Brought to you by NumFOCUS Foundation and O’Reilly Media
The official Jupyter Conference
Aug 21-22, 2018: Training
Aug 22-24, 2018: Tutorials & Conference
New York, NY

JupyterHub for domain-focused integrated learning modules

Mariah Rogers (UC Berkeley Division of Data Sciences), Julian Kudszus (UC Berkeley Division of Data Sciences)
11:55am–12:35pm Thursday, August 23, 2018
JupyterHub deployments, Training and education, Usage and application
Location: Beekman/Sutton North Level: Non-technical

Who is this presentation for?

  • Educators and system administrators

What you'll learn

  • Explore the Data Science Modules program at UC Berkeley, which uses Jupyter notebooks to give students hands-on experience with a dataset relevant to their course


The Data Science Modules program at UC Berkeley creates short explorations into data science using notebooks to allow students to work hands-on with a dataset relevant to their course. Mariah Rogers, Ronald Walker, and Julian Kudszus explain the logistics behind such a program and the indispensable features of JupyterHub that enable such a unique learning experience.
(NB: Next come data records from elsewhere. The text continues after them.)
N 4.573 1.479 13.931
N 4.573 8.444 13.931
Mg 2.491 1.649 14.082
As 2.496 4.961 14.063
Mg 2.491 8.273 14.082
N 4.332 4.961 14.262
N 1.822 4.961 15.769
Mg 5.001 1.649 15.949
Mg 5.001 8.273 15.949
As 5.006 4.961 15.968
N 2.063 1.479 16.1
N 2.063 8.444 16.1
N 4.573 3.482 16.8
N 4.573 6.44 16.8
As 2.496 0 16.932
Mg 2.491 3.312 16.951
Mg 2.491 6.61 16.951
N 4.332 0 17.132
N 1.87 0 7.215
Mg 0.059 3.294 7.481
N 2.069 3.469 7.481
N 2.069 6.454 7.481
Mg 0.059 6.629 7.481
As 0.251 0 7.688
N 4.554 1.49 8.213
N 4.554 8.432 8.213
Mg 2.519 1.654 8.255
As 2.478 4.961 8.269
Mg 2.519 8.268 8.255
N 4.348 4.961 8.495
N 1.837 4.961 10.047
As 0.008 4.961 10.233
N 2.061 1.486 10.334
Mg 5 1.666 10.261
Mg 5 8.257 10.261
N 2.061 8.436 10.334
N 4.566 3.486 11.065
N 4.566 6.437 11.065
As 2.484 0 11.168
Mg 2.486 3.318 11.199
Mg 2.486 6.605 11.199
N 4.334 0 11.38
N 1.824 0 18.651
Mg 4.996 3.318 18.832
Mg 4.996 6.605 18.832
As 4.995 0 18.863
N 2.056 3.486 18.966
N 2.056 6.437 18.966
N 4.571 1.486 19.697
N 4.571 8.436 19.697
Mg 2.49 1.666 19.77
As 2.518 4.961 19.798
Mg 2.49 8.257 19.77
N 4.347 4.961 19.984
N 1.838 4.961 21.536
N 2.044 1.49 21.818
Mg 0.009 1.654 21.776
As 4.988 4.961 21.762
Mg 0.009 8.268 21.776
N 2.044 8.432 21.818
As 2.761 0 22.343
Mg 2.569 3.294 22.55
Mg 2.569 6.629 22.55
N 4.579 3.469 22.55
N 4.579 6.454 22.55
N 4.38 0 22.816

A (113) slab (14 As, 28 Mg and 42 N atoms), relaxed in r2SCAN with the first 32 atoms held:
84
Lattice="5.736 0 0 2.8416 15.745 0 0 0 25.1776" pbc="T T F"
Mg 1.9 6.377 10.593
N 6.478 4.669 10.712
Mg 3.821 13.43 10.87
N 4.976 11.714 10.991
As 4.777 4.788 11.132
N 3.91 3.261 11.187
N 7.538 10.251 11.238
As 6.677 11.875 11.398
N 1.057 1.271 11.612
Mg 1.897 3.231 11.655
Mg 3.818 10.284 11.932
N 4.685 8.411 12.106
Mg 4.777 1.666 12.184
N 6.461 15.703 12.302
Mg 6.698 8.719 12.46
N 2.117 7.003 12.581
As 1.918 0.077 12.723
N 4.679 5.54 12.829
N 3.892 14.295 12.777
As 3.818 7.164 12.988
N 6.776 12.305 13.202
Mg 7.615 14.265 13.246
Mg 6.695 5.573 13.522
N 1.826 3.7 13.697
Mg 4.759 12.699 13.774
N 3.601 10.991 13.893
Mg 3.839 4.007 14.051
N 4.994 2.292 14.172
As 7.636 11.11 14.314
N 1.82 0.828 14.419
N 6.769 9.584 14.368
As 0.959 2.452 14.579
N 4.66 6.79 7.341
Mg 3.818 8.497 7.391
N 6.383 14.256 7.513
Mg 3.585 0.512 7.879
N 2.144 5.352 7.91
Mg 6.557 6.797 7.879
N 3.817 12.597 8.002
N 4.757 3.908 8.07
As 4.828 13.927 8.129
As 3.872 5.419 8.158
N 6.701 10.707 8.383
Mg 7.544 12.568 8.388
Mg 0.993 3.826 8.554
N 2.033 1.866 8.752
Mg 4.796 11.019 9.015
N 3.55 9.402 9.103
Mg 3.911 2.635 9.325
N 4.977 0.772 9.376
As 1.785 9.587 9.453
N 6.754 7.983 9.566
As 0.973 0.839 9.73
N 4.651 14.925 9.675
N 3.928 5.98 10.056
Mg 4.728 7.913 10.079
Mg 6.734 14.994 10.399
N 7.536 13.136 10.487
N 3.91 7.587 14.801
Mg 4.751 9.596 14.782
Mg 3.835 0.78 15.03
N 7.554 14.741 15.275
Mg 1.846 7.966 15.411
N 6.468 6.231 15.475
Mg 3.838 14.999 15.703
N 5.002 13.336 15.838
N 7.532 11.826 15.948
N 3.939 4.861 16.019
As 4.793 6.448 15.979
Mg 1.942 4.848 16.226
As 6.737 13.461 16.283
N 1.111 2.94 16.408
Mg 4.782 3.155 16.678
Mg 3.619 12.216 16.929
N 3.675 1.505 17.127
N 4.639 10.334 17.091
Mg 6.658 10.371 17.12
N 2.112 8.782 17.334
As 3.797 8.848 17.442
As 1.949 1.625 17.456

O -4.807 4.666 14.862
O -1.602 4.666 14.862
O -6.41 0 16.168
O -3.205 0 16.168
O 0 0 16.168
O -6.41 3.36 16.916
O -3.205 3.36 16.916
O 0 3.36 16.916
Sn -6.41 0 18.222
Sn -3.205 0 18.222
Sn 0 0 18.222
O -8.012 1.306 18.222
O -4.807 1.306 18.222
O -1.602 1.306 18.222
Sn -8.012 3.36 18.222
Sn -4.807 3.36 18.222
Sn -1.602 3.36 18.222
O -8.012 5.414 18.222
O -4.807 5.414 18.222
O -1.602 5.414 18.222
O -6.41 3.36 19.528
O -3.205 3.36 19.528
O 0 3.36 19.528
O -6.41 0 20.276
O -3.205 0 20.276
O 0 0 20.276
Sn -8.019 0.003 21.534
Sn -1.606 0.003 21.545
Sn -4.796 0.003 21.576
O -8.036 2.056 21.573
O -4.792 2.064 21.604
O -1.598 2.051 21.578
Sn -6.425 3.353 21.572
Sn -3.183 3.365 21.615
O -8.022 4.672 21.59
O -4.809 4.663 21.621
O -1.595 4.675 21.574
Sn -0.01 3.364 21.687
O -6.431 0.061 22.806
O -0.014 6.714 22.841
O -3.167 6.707 22.868
O -6.479 3.32 23.612
O -3.111 3.357 23.688
O -0.045 3.362 23.781
O -4.876 5.467 24.748
Sn -6.414 0.079 24.806
O -4.762 1.313 24.821
Sn -4.831 3.389 24.787
Sn -9.611 6.686 24.83
O -8.05 1.319 24.939
O -7.956 5.448 24.859
Sn -3.231 6.677 24.91
O -1.614 1.258 25.075
Sn -7.969 3.388 25.071
O -1.614 5.409 25.089
Sn -1.667 3.329 25.288
O -6.238 3.305 26.3
O -3.571 3.576 26.321
O -9.475 3.518 26.387
F -6.253 0.264 26.815
F -9.29 6.498 26.852
F -3.564 6.532 26.979
F -1.719 2.532 27.442
Al -4.859 3.434 27.76
F -4.538 1.734 28.011
F -5.395 5.08 28.005
Al -5.006 0.059 28.104
Al -0.295 3.272 28.157
F -9.231 1.597 28.344
F -0.908 5.023 28.267
Al -0.268 6.672 28.444
F -8.42 3.828 29.026
F -1.742 0.494 29.123
F -3.553 3.781 29.063
F -6.422 0.417 29.17
F -6.045 3.145 29.334
F -4.045 6.486 29.591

In an effort to empower more students with data analysis skills and tools, the modules program seeks out existing courses in the course catalogue and offers instructors a day or two of relief by developing a short, one- to three-class period curriculum that engages directly with their course material. Is the class discussing social inequality? The program develops notebooks investigating the socioeconomic status index or mapping and correlating student collected data versus demographic census data. Reading medieval manuscripts in a literature course? How about some text analysis of Sir Gawain and the Green Knight? Learning about phonological properties of different world languages? Map and correlate these properties on a world map. Discussing political rhetorical strategies? What about trying sentiment analysis on a corpus of political campaign speeches? It’s easy to imagine countless scenarios where a course might benefit from a one- or two-day data-driven perspective.

Until recently, the main obstacle to this dream has been the startup costs of computing for students without a technical background. In addition to the learning curve associated with programming, even the process of installing Python and its dependencies for a particular analysis would easily take an entire class period. JupyterHub has an opportunity to fundamentally change traditional pedagogy beyond CS and data science courses. We’ve already seen its utility for full courses, workshops, and tutorials, but Berkeley has begun to realize its potential for seamless integration into the traditional classroom. With no startup cost, students must only click a link and be dropped right into the user-friendly Jupyter Notebook. After a short, targeted introduction to Python that only introduces relevant concepts to the task at hand, students learn more programming concepts from direct application to something they actually care about. More importantly, they are introduced to new perspectives about the phenomenon they are discussing in class. Researchers have long advocated for teaching concepts in a stimulating and relevant environment. JupyterHub allows us to get there in under five minutes.

Beyond the impressive numbers of students and courses served, the program is particularly proud of its success within the social sciences, arts, and humanities. Most students in these courses have no experience with programming and minimal (if any) experience with data. Moreover, the modules program directly addresses concerns of historically marginalized groups, particularly as they pertain to data science. For example, in a course studying stigma and prejudice, the modules program empowers students to statistically uncover implicit bias in our society. Modules have become a low-stakes opportunity for students to discover data-driven, inferential thinking by trying to answer a question that interests them.

Photo of Mariah Rogers

Mariah Rogers

UC Berkeley Division of Data Sciences

Mariah Rogers is program coordinator for the Division of Data Sciences at UC Berkeley, where she led the effort to build up the Data Scholars program that provides specialized academic support for students from underrepresented and nontraditional backgrounds. Mariah has been working with faculty on campus to build up the academic advising program for the new data science major (announced late Spring 2018) and has also been comanaging the Data Science Modules program to facilitate the introduction of data science concepts in existing courses across the UC Berkeley campus. Mariah holds a degree in computer science from UC Berkeley.

Photo of Julian Kudszus

Julian Kudszus

UC Berkeley Division of Data Sciences

Julian Kudszus was a curriculum developer and program coordinator for the Data Science Modules initiative at UC Berkeley, which brings data science lessons to thousands of the university’s students across a wide range of domains through the use of JupyterHub and Jupyter notebooks. He received the Outstanding Teaching and Leadership award for his work at the Division of Data Sciences. Julian holds a bachelor’s degree in computer science from UC Berkeley.